12. The electrical connector according to claim 11, wherein along the up-down direction, gaps exist between the first extending arm and the second extending arm of each of the signal terminals and the bottom portion of the insulating block, and a distance between the first extending arm and the bottom portion of the insulating block and a distance between the second extending arm and the bottom portion of the insulating block are substantially equal.

13. The electrical connector according to claim 11, wherein along the first direction, a minimum distance between the first elastic arm of each of the signal terminals and the grounding shielding shell is substantially equal to a minimum distance between the second elastic arm of each of the signal terminals and the grounding shielding shell.

14. The electrical connector according to claim 11, wherein in each of the terminal modules, along the second direction, a minimum distance between the first elastic arm or the second elastic arm of one of the signal terminals and the grounding shielding shell is substantially equal to a minimum distance between the first elastic arm or the second elastic arm of the other of two signal terminals and the grounding shielding shell.

15. The electrical connector according to claim 11, wherein along the second direction, a distance between the first abutting portion and the second abutting portion of each of the signal terminals is less than a width of the first extending arm or the second extending arm.

16. The electrical connector according to claim 11, wherein the first abutting portion and the second abutting portion of each of the signal terminals have equal heights along the up-down direction, and the first abutting portion and the second abutting portion of each of the signal terminals abut against a same conductive pad of the circuit board.

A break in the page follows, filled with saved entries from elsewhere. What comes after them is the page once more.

Values estimated by a neural network (not calculations)

With ML-DFT-r2SCAN, we obtain for a BaSr3La2Ta2S9O3(10-10) slab in P-6 a VBM depth below vacuum of 5.3 eV.

Calculations on an ErGa2SbRhS7(001) slab in Pnma with ML-DFT-r2SCAN (remark: 4f levels left out) yield a VBM depth below vacuum of 5.4 eV.

Calculations on a monoclinic Nb12WO33(30-1) slab with ML-r2SCAN+rVV10 yield a VBM depth below vacuum of 6.7 eV.

With ML-DFT-r2SCAN, we obtain for a Ba4Bi2O9(101) slab in P21/c a VBM depth below vacuum of 4.2 eV.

Estimates, from a fitted model

ML-estimated bandgap [eV]:
In12Be6Al3N19 = 2.24
SrGe0.95Pd0.05B2O6 = 4.06
orthorhombic TiCl0.92Br0.08O (#59) = 1.98
CaSiAs2 = 1.53
LaK3Br6 = 5.19
Mo0.91Ta0.09S2 = 1.69
Mn9H10C8N12 = 3.18
In0.97Ga0.03As0.8P0.2 = 0.61
CsMg0.04W1.96O6 = 2.80
Sm2FeCrO6 = 1.91
K2Sm0.3Nd0.7P2S7 = 2.92
tetragonal InGaZnTe4 (#82) = 1.56
BeRbAs = 1.61
Ga4Pb2O9F2 = 2.69
TaTl3Te4 = 1.21
SmKSe2 = 2.95
CsZnTlF5.85Cl0.15 = 4.36
PbH22MoSe15 = 1.93
MnCoGe2O4 = 2.29
NaIn0.89Sr0.11O2 = 3.91
Ca2.03Ba0.97N2 = 2.05
ScCsSe2 = 2.38
LaSe0.2S1.8 = 2.29
MgHg3O2Cl4 = 2.89
ZrBr4 = 3.69
VSe4.85S0.15 = 0.99
KClO2F2 = 6.67
Eu4Sb3S8Cl = 1.48
Na3HoBr6 (P21/c) = 5.04
MgTb2Se4 (Fd-3m) = 2.42
CuTl3V2Se12 = 0.82
Rb2TaAgO4 = 3.27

17. The electrical connector according to claim 8, wherein in each of the terminal modules, a projection of one of the signal terminals along the up-down direction and a projection of the other of the signal terminals along the up-down direction are axially symmetrical with respect to a central line of an interval between the two signal terminals, and the two first abutting arms are located between the two second abutting arms or the two second abutting arms are located between the two first abutting arms.

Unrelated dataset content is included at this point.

Estimates from a network trained on simulations for known or invented materials (not simulated directly)

When Sr₂Y₂Co₃Ru₃ [R-3m, no. 166] is calculated with ML-r2SCAN, the unscreened plasma frequency is 2.36 eV.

18. The electrical connector according to claim 8, wherein in each of the terminal modules, a projection of one of the signal terminals along the up-down direction and a projection the other of the signal terminals along the up-down direction are 180 degrees rotationally symmetrical about a midpoint of an interval between the two signal terminals, and the first abutting arms and the second abutting arms are alternately arranged along the second direction.

19. The electrical connector according to claim 8, wherein the attaching portion is connected to the main body at an attaching location adjacent to the first elastic arm, and a width of the main body at the attaching location is smaller than a width of the main body at other locations without attaching to the attaching portion.